John Waters is giving Pink Flamingos the sequel/remake that no one in their right mind ever thought to ask for. The hook this time around isn’t over the top shock and a piece of dog poo, but instead belongs to the innocence of childhood.
Waters is showing the 74-minute “remake” table read on a loop at Marianne Boesky Gallery in New York from January 9th until Valentine’s Day and he did it all with a group of kid actors. From The New York Times:
The “Kiddie Flamingos” cast members — all of whom are far too young to watch the film they’re remaking — wear candy-colored wigs, cat-eye glasses and at least one pencil-thin mustache (drawn on, of course) to evoke their characters in a table reading of the new script. “I’ve always said that if you took out the sex and the violence, that it is a children’s story because it’s the battle of the gross-out, and that’s what most kids’ books are now,” Mr. Waters, above, said in a phone interview on Sunday.

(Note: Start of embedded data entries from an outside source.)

Computed values

r²SCAN+rVV10 run on ScF3(100) [Pm-3m] on top of CoO(100) [Fm-3m] finished: work of separation W_sep = 0.34 J/m2, shortest distance across the interface = 2.06 Å, interface dipole Δ = 0.32 eV
HSE06 + spin-orbit coupling run on junction between In0.375Al0.0625Ga0.5625As and GaAs, (001) orientation, at the in-plane lattice constant of GaAs finished: barrier height for electrons going from In0.375Al0.0625Ga0.5625As to GaAs = 0.250 eV, barrier height for holes going from In0.375Al0.0625Ga0.5625As to GaAs = 0.125 eV, calculated band gap E_g of In0.375Al0.0625Ga0.5625As = 0.930 eV, calculated band gap E_g of GaAs = 1.304 eV
r²SCAN+rVV10 with HSE06 band edges run on Cu(001) deposited on tetragonal zirconia-structured ZrO2(001) finished: φ_Bn = 1.12 eV [experiment: Cu on ZrO2: Schottky barrier for electrons 3.25 eV (ALD film on (100) Si, internal photoemission)]
r²SCAN+rVV10 with HSE06 band edges run on Pt(111) deposited on MoO3(100) finished: φ_Bn = 0.41 eV
DFT (r2SCAN) run on TiN–Ge(100) interface finished: specific interface energy γ_i = 1.83 J/m2
DFT (r2SCAN) run on MoB–Si(110) interface finished: specific interface energy γ_i = 1.31 J/m2
r²SCAN with HSE06 band edges run on Pt5Ga3–GaN(0001) interface (remark: this method failed its lab check) finished: φ_Bn = 1.29 eV, φ_Bp = 1.86 eV
r²SCAN with HSE06 band edges run on HfRh–diamond(100) interface (remark: this method failed its lab check) finished: φ_Bn = 4.04 eV, φ_Bp = 1.26 eV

Formula  System  Functional  Remark  log10[uptake rate on Ru(10-10) / uptake rate on SiO<sub>2</sub>] at 150 °C  log10[uptake rate on Ru(10-10) / uptake rate on SiO<sub>2</sub>] at 250 °C  log10[uptake rate on Ru(10-10) / uptake rate on SiO<sub>2</sub>] at 350 °C
clean Ru(10-10) vs. amorphous SiO<sub>2</sub> with 4.1 OH/nm²  initial uptake of HfCl4 with no inhibitor, precursor gas at 10 Pa  transition-state theory on optB88-vdW//r2SCAN+rVV10 (no better than guessing on published processes)  r2SCAN+rVV10 missed its lab check on sticking probabilities; first steps on ideal surfaces, not a film's selectivity; one patch of a glass that a learned potential made; the slab has a lower form; this approach missed its lab check on selectivity; uptake on Ru(10-10) may be too high  0.0  0.0  0.1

So this is Pink Flamingos without the rough edges. With the pure garbage that happily filled the screen all those years ago, chewing dog feces and inhabiting the edge of life’s toilet bowl (the saltiest part). What is there to expect?:
To make the piece kid-friendly, Mr. Waters said he eliminated all obscenities and altered the script so that it told the same story, only in a more age-appropriate way. For example, instead of impregnating hitchhikers and selling their babies, the children steal talking baby dolls from wealthy families.
Oh well that’s practically the same thing these days. Some rich people treat their kids like baby dolls, so it works out. Don’t believe me? Ask Blanket Jackson what’s up.